* _Problem_: Write out the stretch of lines below that begins at the line with "Mg 3.122 5.953 1.696" and ends at the line with "Mg4HgSeTe4 (I-4), relaxed in PBEsol+D3", including both, exactly as given and nothing more.
======== Extracted records ========
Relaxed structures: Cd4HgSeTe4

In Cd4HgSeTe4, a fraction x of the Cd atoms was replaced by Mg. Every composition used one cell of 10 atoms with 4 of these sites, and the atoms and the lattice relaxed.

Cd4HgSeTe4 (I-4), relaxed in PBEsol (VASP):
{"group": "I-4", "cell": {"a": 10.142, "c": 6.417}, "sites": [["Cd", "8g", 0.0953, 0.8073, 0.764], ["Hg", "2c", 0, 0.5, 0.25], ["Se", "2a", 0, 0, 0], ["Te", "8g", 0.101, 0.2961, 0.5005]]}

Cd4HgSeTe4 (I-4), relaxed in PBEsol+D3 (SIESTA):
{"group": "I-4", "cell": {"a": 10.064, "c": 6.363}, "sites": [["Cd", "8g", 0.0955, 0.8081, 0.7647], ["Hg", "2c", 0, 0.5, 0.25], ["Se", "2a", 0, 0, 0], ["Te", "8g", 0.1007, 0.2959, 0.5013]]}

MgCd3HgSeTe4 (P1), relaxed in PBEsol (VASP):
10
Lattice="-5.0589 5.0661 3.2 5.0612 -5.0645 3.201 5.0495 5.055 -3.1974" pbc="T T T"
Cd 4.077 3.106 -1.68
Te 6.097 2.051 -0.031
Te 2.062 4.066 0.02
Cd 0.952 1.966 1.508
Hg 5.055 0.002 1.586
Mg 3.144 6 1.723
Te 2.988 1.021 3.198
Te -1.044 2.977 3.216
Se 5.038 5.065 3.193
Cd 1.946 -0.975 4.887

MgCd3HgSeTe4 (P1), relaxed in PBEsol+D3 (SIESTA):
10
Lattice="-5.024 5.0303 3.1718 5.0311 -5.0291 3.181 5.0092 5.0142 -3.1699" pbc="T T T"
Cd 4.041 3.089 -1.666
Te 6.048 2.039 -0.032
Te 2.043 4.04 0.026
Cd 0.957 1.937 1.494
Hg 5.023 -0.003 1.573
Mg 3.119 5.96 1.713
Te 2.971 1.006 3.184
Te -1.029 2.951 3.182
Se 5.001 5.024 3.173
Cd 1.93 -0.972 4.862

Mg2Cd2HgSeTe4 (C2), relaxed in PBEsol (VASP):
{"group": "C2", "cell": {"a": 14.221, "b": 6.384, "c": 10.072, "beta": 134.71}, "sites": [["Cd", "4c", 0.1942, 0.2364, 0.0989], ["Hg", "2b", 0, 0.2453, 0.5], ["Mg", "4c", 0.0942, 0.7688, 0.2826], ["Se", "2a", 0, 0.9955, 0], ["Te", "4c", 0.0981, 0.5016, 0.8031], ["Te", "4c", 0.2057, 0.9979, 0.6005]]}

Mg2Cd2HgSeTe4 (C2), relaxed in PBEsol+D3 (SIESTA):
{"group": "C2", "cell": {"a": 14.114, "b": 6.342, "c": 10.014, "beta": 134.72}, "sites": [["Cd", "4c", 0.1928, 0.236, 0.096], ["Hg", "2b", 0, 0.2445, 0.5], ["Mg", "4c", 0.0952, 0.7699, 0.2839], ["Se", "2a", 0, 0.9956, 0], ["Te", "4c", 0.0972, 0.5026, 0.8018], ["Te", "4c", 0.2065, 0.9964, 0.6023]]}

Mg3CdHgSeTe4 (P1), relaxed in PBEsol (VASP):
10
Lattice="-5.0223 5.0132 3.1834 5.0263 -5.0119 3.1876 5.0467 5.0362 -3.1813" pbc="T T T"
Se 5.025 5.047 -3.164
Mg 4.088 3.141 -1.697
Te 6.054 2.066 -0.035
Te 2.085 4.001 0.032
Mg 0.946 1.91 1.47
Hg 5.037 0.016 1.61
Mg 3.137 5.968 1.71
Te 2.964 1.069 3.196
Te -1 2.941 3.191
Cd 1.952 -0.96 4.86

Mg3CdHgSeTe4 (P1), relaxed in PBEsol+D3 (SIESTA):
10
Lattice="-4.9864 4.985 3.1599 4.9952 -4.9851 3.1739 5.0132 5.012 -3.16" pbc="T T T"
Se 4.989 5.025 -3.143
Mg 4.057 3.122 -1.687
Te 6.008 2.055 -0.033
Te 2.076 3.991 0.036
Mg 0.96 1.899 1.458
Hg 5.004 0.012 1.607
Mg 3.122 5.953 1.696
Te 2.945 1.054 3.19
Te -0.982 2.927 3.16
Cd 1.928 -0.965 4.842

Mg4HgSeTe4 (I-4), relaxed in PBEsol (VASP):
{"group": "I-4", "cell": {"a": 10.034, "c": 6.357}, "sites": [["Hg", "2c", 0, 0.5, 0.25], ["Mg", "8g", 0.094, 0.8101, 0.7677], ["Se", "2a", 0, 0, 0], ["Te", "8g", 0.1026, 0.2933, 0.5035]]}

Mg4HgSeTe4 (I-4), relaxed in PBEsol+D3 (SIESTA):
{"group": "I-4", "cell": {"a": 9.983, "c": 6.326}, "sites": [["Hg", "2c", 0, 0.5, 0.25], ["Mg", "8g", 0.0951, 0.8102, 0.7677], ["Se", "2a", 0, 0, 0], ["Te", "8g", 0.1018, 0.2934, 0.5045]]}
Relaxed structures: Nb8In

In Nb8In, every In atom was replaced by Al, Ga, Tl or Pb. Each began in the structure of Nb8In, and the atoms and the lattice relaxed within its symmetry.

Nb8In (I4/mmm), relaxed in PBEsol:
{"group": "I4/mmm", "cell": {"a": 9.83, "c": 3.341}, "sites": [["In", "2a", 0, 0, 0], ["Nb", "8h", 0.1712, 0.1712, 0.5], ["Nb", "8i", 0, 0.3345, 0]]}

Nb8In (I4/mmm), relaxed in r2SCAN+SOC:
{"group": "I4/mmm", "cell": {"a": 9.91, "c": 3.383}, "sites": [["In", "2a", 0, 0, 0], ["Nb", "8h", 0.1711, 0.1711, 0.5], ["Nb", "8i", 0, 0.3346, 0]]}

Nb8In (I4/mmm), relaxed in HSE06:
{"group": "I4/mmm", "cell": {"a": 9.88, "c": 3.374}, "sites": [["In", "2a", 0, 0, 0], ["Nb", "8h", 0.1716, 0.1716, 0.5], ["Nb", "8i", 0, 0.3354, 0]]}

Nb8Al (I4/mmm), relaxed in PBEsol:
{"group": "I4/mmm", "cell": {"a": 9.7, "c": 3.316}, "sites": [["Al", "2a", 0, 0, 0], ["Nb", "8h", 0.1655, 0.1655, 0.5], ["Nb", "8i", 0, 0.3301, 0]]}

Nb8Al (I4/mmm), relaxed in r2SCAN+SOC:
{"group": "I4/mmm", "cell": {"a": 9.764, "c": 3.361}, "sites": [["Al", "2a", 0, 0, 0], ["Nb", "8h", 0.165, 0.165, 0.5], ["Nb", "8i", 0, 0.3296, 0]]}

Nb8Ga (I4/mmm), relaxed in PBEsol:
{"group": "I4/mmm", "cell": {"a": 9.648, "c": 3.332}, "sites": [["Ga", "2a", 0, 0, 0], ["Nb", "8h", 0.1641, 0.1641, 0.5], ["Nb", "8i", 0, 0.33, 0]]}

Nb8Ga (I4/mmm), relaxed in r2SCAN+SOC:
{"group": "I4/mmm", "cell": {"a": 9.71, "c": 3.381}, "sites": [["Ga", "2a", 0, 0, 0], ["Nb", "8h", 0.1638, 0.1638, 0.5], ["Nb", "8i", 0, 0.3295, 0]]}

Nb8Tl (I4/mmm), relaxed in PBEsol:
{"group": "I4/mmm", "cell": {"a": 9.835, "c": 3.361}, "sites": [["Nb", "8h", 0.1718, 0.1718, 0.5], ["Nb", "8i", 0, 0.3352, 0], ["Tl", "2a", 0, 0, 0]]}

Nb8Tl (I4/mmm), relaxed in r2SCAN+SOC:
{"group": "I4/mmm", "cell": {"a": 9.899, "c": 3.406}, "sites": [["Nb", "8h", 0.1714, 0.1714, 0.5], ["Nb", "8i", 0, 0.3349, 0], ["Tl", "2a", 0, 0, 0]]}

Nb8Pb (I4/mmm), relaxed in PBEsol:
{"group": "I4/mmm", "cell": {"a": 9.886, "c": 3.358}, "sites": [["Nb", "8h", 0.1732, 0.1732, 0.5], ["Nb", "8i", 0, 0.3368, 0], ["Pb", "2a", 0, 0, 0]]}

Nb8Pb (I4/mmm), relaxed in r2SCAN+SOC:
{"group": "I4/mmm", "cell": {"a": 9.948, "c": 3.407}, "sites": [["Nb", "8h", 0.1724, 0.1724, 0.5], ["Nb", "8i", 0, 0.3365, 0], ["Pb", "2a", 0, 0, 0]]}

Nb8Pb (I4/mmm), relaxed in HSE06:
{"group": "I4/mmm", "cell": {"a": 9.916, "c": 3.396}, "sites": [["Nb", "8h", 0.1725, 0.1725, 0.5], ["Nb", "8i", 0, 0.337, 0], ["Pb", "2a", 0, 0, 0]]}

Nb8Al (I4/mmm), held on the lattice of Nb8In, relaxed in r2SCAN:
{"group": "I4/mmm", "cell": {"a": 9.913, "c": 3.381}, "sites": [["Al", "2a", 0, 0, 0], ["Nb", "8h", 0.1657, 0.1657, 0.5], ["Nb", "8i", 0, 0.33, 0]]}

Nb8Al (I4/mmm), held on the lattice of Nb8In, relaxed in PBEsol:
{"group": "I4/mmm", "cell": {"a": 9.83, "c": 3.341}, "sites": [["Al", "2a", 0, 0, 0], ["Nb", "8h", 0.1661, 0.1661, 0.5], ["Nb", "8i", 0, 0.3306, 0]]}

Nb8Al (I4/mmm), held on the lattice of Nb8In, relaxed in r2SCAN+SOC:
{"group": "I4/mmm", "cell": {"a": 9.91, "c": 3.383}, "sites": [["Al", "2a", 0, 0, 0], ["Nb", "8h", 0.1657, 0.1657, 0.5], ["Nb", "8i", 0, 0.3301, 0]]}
========
======== Extracted records ========
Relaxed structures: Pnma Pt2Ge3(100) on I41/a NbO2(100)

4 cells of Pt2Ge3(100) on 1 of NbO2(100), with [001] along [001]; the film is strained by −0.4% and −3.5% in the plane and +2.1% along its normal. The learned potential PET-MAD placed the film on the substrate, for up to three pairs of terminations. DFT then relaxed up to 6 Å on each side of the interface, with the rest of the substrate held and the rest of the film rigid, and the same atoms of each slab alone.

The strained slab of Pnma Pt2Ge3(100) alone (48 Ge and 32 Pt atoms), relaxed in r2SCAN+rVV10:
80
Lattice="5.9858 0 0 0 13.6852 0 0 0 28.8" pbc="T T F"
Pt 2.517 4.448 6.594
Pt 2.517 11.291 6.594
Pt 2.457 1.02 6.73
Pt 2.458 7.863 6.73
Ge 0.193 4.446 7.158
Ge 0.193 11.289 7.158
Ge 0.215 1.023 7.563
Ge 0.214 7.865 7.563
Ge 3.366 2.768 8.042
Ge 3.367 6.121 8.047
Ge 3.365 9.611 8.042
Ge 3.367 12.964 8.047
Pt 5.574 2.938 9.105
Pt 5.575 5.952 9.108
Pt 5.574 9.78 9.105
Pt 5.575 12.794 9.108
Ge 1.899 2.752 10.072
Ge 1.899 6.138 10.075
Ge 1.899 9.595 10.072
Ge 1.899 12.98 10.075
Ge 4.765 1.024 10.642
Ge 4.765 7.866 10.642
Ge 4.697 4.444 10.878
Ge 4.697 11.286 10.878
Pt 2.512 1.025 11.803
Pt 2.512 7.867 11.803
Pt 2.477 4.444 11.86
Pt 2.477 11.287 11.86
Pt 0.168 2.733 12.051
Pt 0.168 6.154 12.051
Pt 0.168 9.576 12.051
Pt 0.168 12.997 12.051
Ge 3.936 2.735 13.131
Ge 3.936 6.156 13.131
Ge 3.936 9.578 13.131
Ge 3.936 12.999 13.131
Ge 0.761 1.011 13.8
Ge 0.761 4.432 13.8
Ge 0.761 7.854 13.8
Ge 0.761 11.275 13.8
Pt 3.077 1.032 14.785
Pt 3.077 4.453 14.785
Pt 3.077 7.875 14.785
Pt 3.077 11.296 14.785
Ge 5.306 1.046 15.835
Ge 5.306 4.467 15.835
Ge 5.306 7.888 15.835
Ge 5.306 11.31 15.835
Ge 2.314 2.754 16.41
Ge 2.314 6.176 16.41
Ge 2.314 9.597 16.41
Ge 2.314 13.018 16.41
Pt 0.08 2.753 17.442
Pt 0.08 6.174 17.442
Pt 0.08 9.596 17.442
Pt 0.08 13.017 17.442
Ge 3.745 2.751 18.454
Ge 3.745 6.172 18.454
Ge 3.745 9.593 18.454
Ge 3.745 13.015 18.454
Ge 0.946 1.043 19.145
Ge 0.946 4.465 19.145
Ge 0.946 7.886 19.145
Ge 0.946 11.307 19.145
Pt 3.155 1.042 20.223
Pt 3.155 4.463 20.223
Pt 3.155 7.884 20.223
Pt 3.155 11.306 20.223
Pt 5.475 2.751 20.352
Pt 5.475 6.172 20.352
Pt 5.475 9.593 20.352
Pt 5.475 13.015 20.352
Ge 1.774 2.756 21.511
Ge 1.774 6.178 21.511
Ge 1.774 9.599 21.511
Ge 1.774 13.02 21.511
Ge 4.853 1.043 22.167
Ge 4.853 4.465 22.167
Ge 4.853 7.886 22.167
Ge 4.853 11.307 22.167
========
* _Response_:
Mg 3.122 5.953 1.696
Te 2.945 1.054 3.19
Te -0.982 2.927 3.16
Cd 1.928 -0.965 4.842

Mg4HgSeTe4 (I-4), relaxed in PBEsol (VASP):
{"group": "I-4", "cell": {"a": 10.034, "c": 6.357}, "sites": [["Hg", "2c", 0, 0.5, 0.25], ["Mg", "8g", 0.094, 0.8101, 0.7677], ["Se", "2a", 0, 0, 0], ["Te", "8g", 0.1026, 0.2933, 0.5035]]}

Mg4HgSeTe4 (I-4), relaxed in PBEsol+D3 (SIESTA):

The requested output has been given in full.